Avoiding CO 2 Improves Thermal Stability at the Interface of Li 7 La 3 Zr 2 O 12 Electrolyte with Layered Oxide Cathodes

Solid‐state batteries promise higher energy densities and better safety than Li‐ion batteries with liquid electrolytes. However, the interface between solid electrolyte and cathode is unstable at the elevated temperatures that are needed while sintering to achieve good bonding between ceramic components. Here, the hypothesis is that, the gas environment, especially the presence of CO 2, is critical in determining the stability of the solid electrolyte–cathode interface. The effect of gas species on the interface is systematically probed, by a using Li 7 La 3 Zr 2 O 12 (LLZO) solid electrolyte with a thin film LiNi 0.6 Mn 0.2 Co 0.2 O 2 cathode as a model system to enable interface sensitivity. Detrimental phases formed at the interface and their onset conditions are identified by X‐ray absorption spectroscopy, X‐ray diffraction, and Gibbs free energy analysis.
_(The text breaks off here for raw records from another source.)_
Simulation summary

- rutile polymorph of TiO$_2$, single-domain C2/c phase at 0 K, (111) thin film with +0.5% in-plane biaxial strain, axes as in undistorted rutile, a ≤ b, strain held fixed: r2SCAN+rVV10 with PBEsol's Born charges and ε∞ (remark: this method missed its lab check; its symmetry isn't settled; undoped rutile TiO2 comes out much too soft) permittivity between fields of ±1 MV/cm (normal to the film) 267, polarization induced by 1 MV/cm (normal to the film) 23.54 μC/cm², energy density stored at 1 MV/cm (normal to the film) 10.02 J/cm³
- Sr-site co-substituted SrTiO$_3$ perovskite (1 Bi + 1 Li, 4-f.u. cell), most favorable arrangement found, cell and ions relaxed, space group Pm, pseudo-cubic axes with a ≤ b ≤ c, monodomain fixed-strain response at 0 K: r2SCAN+rVV10 with PBEsol's Born charges and ε∞ (remark: this method missed its lab check; the cell is polar, so this may be a frozen ferroelectric's response; omits the quantum motion that keeps real SrTiO3 non-polar) permittivity between fields of ±1 MV/cm (along b) 80.6, polarization induced by 1 MV/cm (along b) 7.05 μC/cm², energy density stored at 1 MV/cm (along b) 3.57 J/cm³
- rutile TiO$_2$ with 2 Y_Ti and 1 V_O per 16-f.u. cell, most stable configuration found, fully relaxed cell, P1 symmetry, parent rutile axes a ≤ b, monodomain response at 0 K and fixed strain: DFT-LDA (remark: the same calculation in r2SCAN+rVV10 missed its lab check; the rutile cell is partly reconstructed; the rutile cell can't hold a distortion that may lower it; seems to include a switch that may be irreversible; the cell is polar, so this may be a frozen ferroelectric's response; undoped rutile TiO2 comes out much too soft) permittivity between fields of ±1 MV/cm (along c) 192, polarization induced by 1 MV/cm (along c, in the stiffer sense) 10.69 μC/cm², energy density stored at 1 MV/cm (along c, in the stiffer sense) 4.90 J/cm³, polarization induced by 1 MV/cm (along c, in the softer sense) 23.14 μC/cm², energy density stored at 1 MV/cm (along c, in the softer sense) 10.07 J/cm³
- anatase TiO2 with 1 S for O in 8 formula units, stress-free, space group Cm, the ideal anatase cell's axes a ≤ b, single domain at 0 K and fixed strain: DFT-LDA (remark: the same calculation in r2SCAN+rVV10 missed its lab check; functionals give different space groups; the cell is polar, so this may be a frozen ferroelectric's response) permittivity between fields of ±1 MV/cm (along b) 94.0, polarization induced by 1 MV/cm (along b) 8.23 μC/cm², energy density stored at 1 MV/cm (along b) 3.39 J/cm³
- rutile TiO2 with 2 Gd for Ti and 1 O vacancy in 12 formula units, lowest arrangement found, stress-free, space group P1, the ideal rutile cell's axes a ≤ b, single domain at 0 K and fixed strain: GGA-PBEsol (remark: the same calculation in r2SCAN+rVV10 missed its lab check; the rutile cell is partly reconstructed; the rutile cell can't hold a distortion that may lower it; seems to include a switch that may be irreversible; the cell is polar, so this may be a frozen ferroelectric's response; undoped rutile TiO2 comes out much too soft) permittivity between fields of ±1 MV/cm (along c) 144, polarization induced by 1 MV/cm (along c, in the stiffer sense) 4.80 μC/cm², energy density stored at 1 MV/cm (along c, in the stiffer sense) 2.28 J/cm³, polarization induced by 1 MV/cm (along c, in the softer sense) 20.50 μC/cm², energy density stored at 1 MV/cm (along c, in the softer sense) 8.31 J/cm³
- periodic stack of TiO$_2$ and SiO$_2$ (001) layers sharing one rutile lattice, 1 and 1 cation planes in turn, stress-free, space group Cmmm, the ideal rutile cell's axes a ≤ b, single domain at 0 K and fixed strain: DFT-LDA (remark: the same calculation in r2SCAN+rVV10 missed its lab check; undoped rutile TiO2 comes out much too soft) permittivity between fields of ±1 MV/cm (normal to the layers) 146, polarization induced by 1 MV/cm (normal to the layers) 12.82 μC/cm², energy density stored at 1 MV/cm (normal to the layers) 5.42 J/cm³
- perovskite SrHfO3, (001) film at +1% biaxial strain, space group Pnma, pseudocubic axes a ≤ b, single domain at 0 K and fixed strain: DFT-LDA (remark: not checked against measurements) permittivity between fields of ±1 MV/cm (normal to the film) 27.6, polarization induced by 1 MV/cm (normal to the film) 2.35 μC/cm², energy density stored at 1 MV/cm (normal to the film) 1.18 J/cm³
- anatase TiO2 with 4 Al for Ti and 2 O vacancies in 8 formula units, lowest arrangement found, stress-free, space group P1, the ideal anatase cell's axes a ≤ b, single domain at 0 K and fixed strain: r2SCAN+rVV10 with PBEsol's Born charges and ε∞ (remark: this method missed its lab check; the anatase cell is probably only metastable; the anatase cell is partly reconstructed) permittivity between fields of ±1 MV/cm (along b) 20.4, polarization induced by 1 MV/cm (along b, in the stiffer sense) 1.65 μC/cm², energy density stored at 1 MV/cm (along b, in the stiffer sense) 0.83 J/cm³, polarization induced by 1 MV/cm (along b, in the softer sense) 1.80 μC/cm², energy density stored at 1 MV/cm (along b, in the softer sense) 0.90 J/cm³
- TiO$_2$:Sn (rutile, 1 Sn_Ti in 8 f.u.), single-domain (101) thin film with in-plane lattice fixed to that of IrO$_2$, P$\bar{1}$ structure, axes as in undistorted rutile, 0 K, constant-strain conditions: r2SCAN+rVV10 with PBEsol's Born charges and ε∞ (remark: this method missed its lab check; for one orientation of the dopants; undoped rutile TiO2 comes out much too soft) permittivity between fields of ±1 MV/cm (normal to the film) 201, polarization induced by 1 MV/cm (normal to the film) 17.74 μC/cm², energy density stored at 1 MV/cm (normal to the film) 6.66 J/cm³
- LaScO$_3$ perovskite, (001) thin film, -1% in-plane biaxial strain, P21/m, pseudocubic setting with a ≤ b, single domain, clamped cell, 0 K: DFT-LDA (remark: not checked against measurements) permittivity between fields of ±1 MV/cm (normal to the film) 30.8, polarization induced by 1 MV/cm (normal to the film) 2.64 μC/cm², energy density stored at 1 MV/cm (normal to the film) 1.34 J/cm³
- anatase TiO2 with 2 Al for Ti and 1 O vacancy in 24 formula units, lowest arrangement found, stress-free, space group P2/m, the ideal anatase cell's axes a ≤ b, single domain at 0 K and fixed strain: GGA-PBEsol (remark: the same calculation in r2SCAN+rVV10 missed its lab check) permittivity between fields of ±1 MV/cm (along b) 57.7, polarization induced by 1 MV/cm (along b) 5.02 μC/cm², energy density stored at 1 MV/cm (along b) 2.50 J/cm³
- perovskite-type BaTiO$_3$ with 1 Ti atom and 2 O atoms removed from a cell of 8 formula units, lowest-energy ordering found, stress-free Cm structure, pseudocubic setting with a ≤ b ≤ c, clamped single-domain response at 0 K: GGA-PBEsol (remark: the same calculation in r2SCAN+rVV10 missed its lab check; seems to include a switch that may be irreversible; the cell is polar, so this may be a frozen ferroelectric's response) permittivity between fields of ±1 MV/cm (along b) 146, polarization induced by 1 MV/cm (along b, in the stiffer sense) 11.46 μC/cm², energy density stored at 1 MV/cm (along b, in the stiffer sense) 6.30 J/cm³, polarization induced by 1 MV/cm (along b, in the softer sense) 14.18 μC/cm², energy density stored at 1 MV/cm (along b, in the softer sense) 4.97 J/cm³
- rutile cell of 8 TiO$_2$ formula units in which 1 La and 1 V occupy Ti sites, most stable configuration found, fully relaxed cell, P1 symmetry, parent rutile axes a ≤ b, monodomain response at 0 K and fixed strain: GGA-PBEsol (remark: the same calculation in r2SCAN+rVV10 missed its lab check; the rutile cell is partly reconstructed; the cell is polar, so this may be a frozen ferroelectric's response; undoped rutile TiO2 comes out much too soft) permittivity between fields of ±1 MV/cm (along c) 38.8, polarization induced by 1 MV/cm (along c, in the stiffer sense) 3.27 μC/cm², energy density stored at 1 MV/cm (along c, in the stiffer sense) 1.61 J/cm³, polarization induced by 1 MV/cm (along c, in the softer sense) 3.42 μC/cm², energy density stored at 1 MV/cm (along c, in the softer sense) 1.73 J/cm³
- perovskite SrTiO$_3$:Ca (4 Ca_Sr per 8 f.u.), one quasi-random cell, (001) film at -3% biaxial strain, space group P42mc, pseudocubic axes a ≤ b, single domain at 0 K and fixed strain: r2SCAN+rVV10 with PBEsol's Born charges and ε∞ (remark: this method missed its lab check; the perovskite cell's tilts and polarity may come from its cation order; for one orientation of the dopants; the cell is polar, so this may be a frozen ferroelectric's response; omits the quantum motion that keeps real SrTiO3 non-polar) permittivity between fields of ±1 MV/cm (normal to the film) 28.3, polarization induced by 1 MV/cm (normal to the film, in the stiffer sense) 2.33 μC/cm², energy density stored at 1 MV/cm (normal to the film, in the stiffer sense) 1.14 J/cm³
- CdHfO$_3$ perovskite, zero-stress R3c structure, a$_{pc}$ ≤ b$_{pc}$ ≤ c$_{pc}$, single domain, fixed strain, T = 0 K: GGA-PBEsol (remark: not checked against measurements) permittivity between fields of ±1 MV/cm (along c) 25.6, polarization induced by 1 MV/cm (along c, in the stiffer sense) 2.15 μC/cm², energy density stored at 1 MV/cm (along c, in the stiffer sense) 1.07 J/cm³, polarization induced by 1 MV/cm (along c, in the softer sense) 2.22 μC/cm², energy density stored at 1 MV/cm (along c, in the softer sense) 1.12 J/cm³
- SrTiO$_3$ perovskite, (001) film clamped to the lattice of SrMoO3, space group Ima2, pseudocubic axes a ≤ b, single domain at 0 K and fixed strain: r2SCAN+rVV10 with PBEsol's Born charges and ε∞ (remark: this method missed its lab check; the cell is polar, so this may be a frozen ferroelectric's response; omits the quantum motion that keeps real SrTiO3 non-polar) permittivity between fields of ±1 MV/cm (normal to the film) 108, polarization induced by 1 MV/cm (normal to the film) 9.49 μC/cm², energy density stored at 1 MV/cm (normal to the film) 4.54 J/cm³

As a result, removing CO 2 and minimizing H 2 O(g) during sintering is necessary to obtain good contact at the LLZO|cathode interface without forming secondary phases. Sintering in O 2 is ideal, yielding excellent chemical stability and low interfacial resistance. Secondary phases also do not form in N 2, but oxygen loss occurs at elevated temperatures. The interfacial resistance obtained upon sintering in pure O 2 is comparable to the lowest values at LLZO interfaces with protective coatings, but here without the need for interface coatings.